### Problem
Using the text below about Larry Flair's testimony, answer these questions.
(a) What two past occupations or roles are given for Larry Flair where he is said to have taken the witness stand?
(b) What caliber of pistol did Chris Ferrell fire?
(c) How much is Flair being paid per hour for his work in the trial?

### Selected extract
____________________
Before opening statements, former police detective and private investigator Larry Flair took the witness stand to determine what lines of testimony would be permissible from him in court. The prosecution attempted to limit Mr. Flair’s testimony, while the defense made the case that Mr. Flair was an expert, and essential to the defense. Mr. Flair is expected to be the primary Witness, if not the only witness from the defense beyond Chris Ferrell.
After being sworn in, Mr. Flair explained his investigation of the crime scene at the Pit and Barrel bar, which offered new insights into the scene and circumstances of the shooting.
Three shots were fired by Chris Ferrell from a .22 pistol, with the 3rd strike hitting Wayne Mills in the top of the head according to the defense. The shooting happened right by the door of the Pit & Barrel. Nashville police detectives found a bullet to the right of the door, what they believed to be a strike mark on the wall to the left of the door caused by the second bullet, and the third bullet fired was the one that killed Wayne Mills. However Larry Flair was able to discover the second bullet in the wall by the right of the door. As soon as he found the bullet, he called police investigators to collect the further evidence.
Ultimately Judge Dozier decided that Larry Flair could testify as long as it didn’t have to do with matters dealing with the self-defense claim, and could remain in court to counsel the defense if necessary. It was also revealed that Larry Flair was paid $10,000 to investigate the crime scene, and a partner of his was also paid $10,000 to work the case. Flair is also being paid $125/hr. for his work in the trial.
____________________
### Stored data

formula; space group; functional; birefringence at 589 nm
Sc₂Se₂S; Immm, #71; ML-r²SCAN+rVV10 shifted to the HSE06 gap; 0.3
AcCuPH; P3m1, #156; ML-r²SCAN shifted to the HSE06 gap; 0.5
Ra₃Ni₂O₅; P2/c, #13; ML-r²SCAN+U shifted to the HSE06 gap; 0.19
Ra2Tl3P3H4F26; R3m; ML-r²SCAN shifted to the HSE06 gap; 0.015
Y2AlCrO6; P21/c; ML-r²SCAN+U shifted to the HSE06 gap; 0.03
N₉H₄O₄; C2/c, #15; ML-r²SCAN+rVV10 shifted to the HSE06 gap; 0.6
Na2PrCl5; Pnma; ML-r²SCAN+rVV10 shifted to the HSE06 gap; 0.017
YBiSe₃; R3m, #160; ML-r²SCAN+rVV10 shifted to the HSE06 gap; 0.3
Zn₃BiO₃Cl₃; Pnma, #62; ML-r²SCAN shifted to the HSE06 gap; 0.04
AcScV2W4O16; P21/c; ML-r²SCAN+U shifted to the HSE06 gap; 0.4
EuZrNbO₆; Pna2₁, #33; ML-r²SCAN shifted to the HSE06 gap; 0.07
Rb2SeF4; I4/mmm; ML-r²SCAN+rVV10 shifted to the HSE06 gap; 0.20
RuBr₃Cl; Cc, #9; ML-r²SCAN+rVV10 shifted to the HSE06 gap; 1.0
Ag₂Mo₃O₉(SO₃); P1̄, #2; ML-r²SCAN shifted to the HSE06 gap; 0.3
C₁₆Cs₁₀O₂Mo; P1̄, #2; ML-r²SCAN+rVV10 shifted to the HSE06 gap; 0.15
MnNi₄As₃O₁₂; P1̄, #2; ML-r²SCAN+U shifted to the HSE06 gap; 0.06
Pb₄O₂SN₂; C2/m, #12; ML-r²SCAN+rVV10 shifted to the HSE06 gap; 0.6
Se₁₀H₁₆N₄Te₅; C2/c, #15; ML-r²SCAN+rVV10 shifted to the HSE06 gap; 1.2
NaCa₄(BO₃)₃; Ama2, #40; ML-r²SCAN shifted to the HSE06 gap; 0.03
RbCo₂F₇; C2/c, #15; ML-r²SCAN shifted to the HSE06 gap; 0.09
Al10Sn2S6I3Br16F3; Pccm; ML-r²SCAN+rVV10 shifted to the HSE06 gap; 0.09
C₁₈H₂₈Cl₂O₂; P1̄, #2; ML-r²SCAN+rVV10 shifted to the HSE06 gap; 0.20
PbNa4F7; Cm; ML-r²SCAN shifted to the HSE06 gap; 0.07
Ba₄Ca₂Sc₂Co₄O₁₅; Cc, #9; ML-r²SCAN+U shifted to the HSE06 gap; 0.11
CaY₂WO₆; P1, #1; ML-r²SCAN+U shifted to the HSE06 gap; 0.11
Cd₃SiP₂S₂; P4̄m2, #115; ML-r²SCAN shifted to the HSE06 gap; 0.04
P18H18Bi2Br6S4; P-1; ML-r²SCAN shifted to the HSE06 gap + spin-orbit coupling; 0.23
InGaSb₂; I4̄2d, #122; ML-r²SCAN+rVV10 shifted to the HSE06 gap; 0.06
Mn(GaH₄)₂; I4₁/acd, #142; ML-r²SCAN shifted to the HSE06 gap; 0.03
Sr5Cr5S14; P1; ML-r²SCAN+U shifted to the HSE06 gap; 0.6
LuMo(PO4)3; R3c; ML-r²SCAN shifted to the HSE06 gap; 0.023
C10H12CoF2O6S; C2/c; ML-r²SCAN+rVV10 shifted to the HSE06 gap; 0.15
____________________
### Answer space
(a) He is described as a former police detective and private investigator.
(b) Chris Ferrell fired a .22 pistol.
(c) Flair is being paid $125 per hour.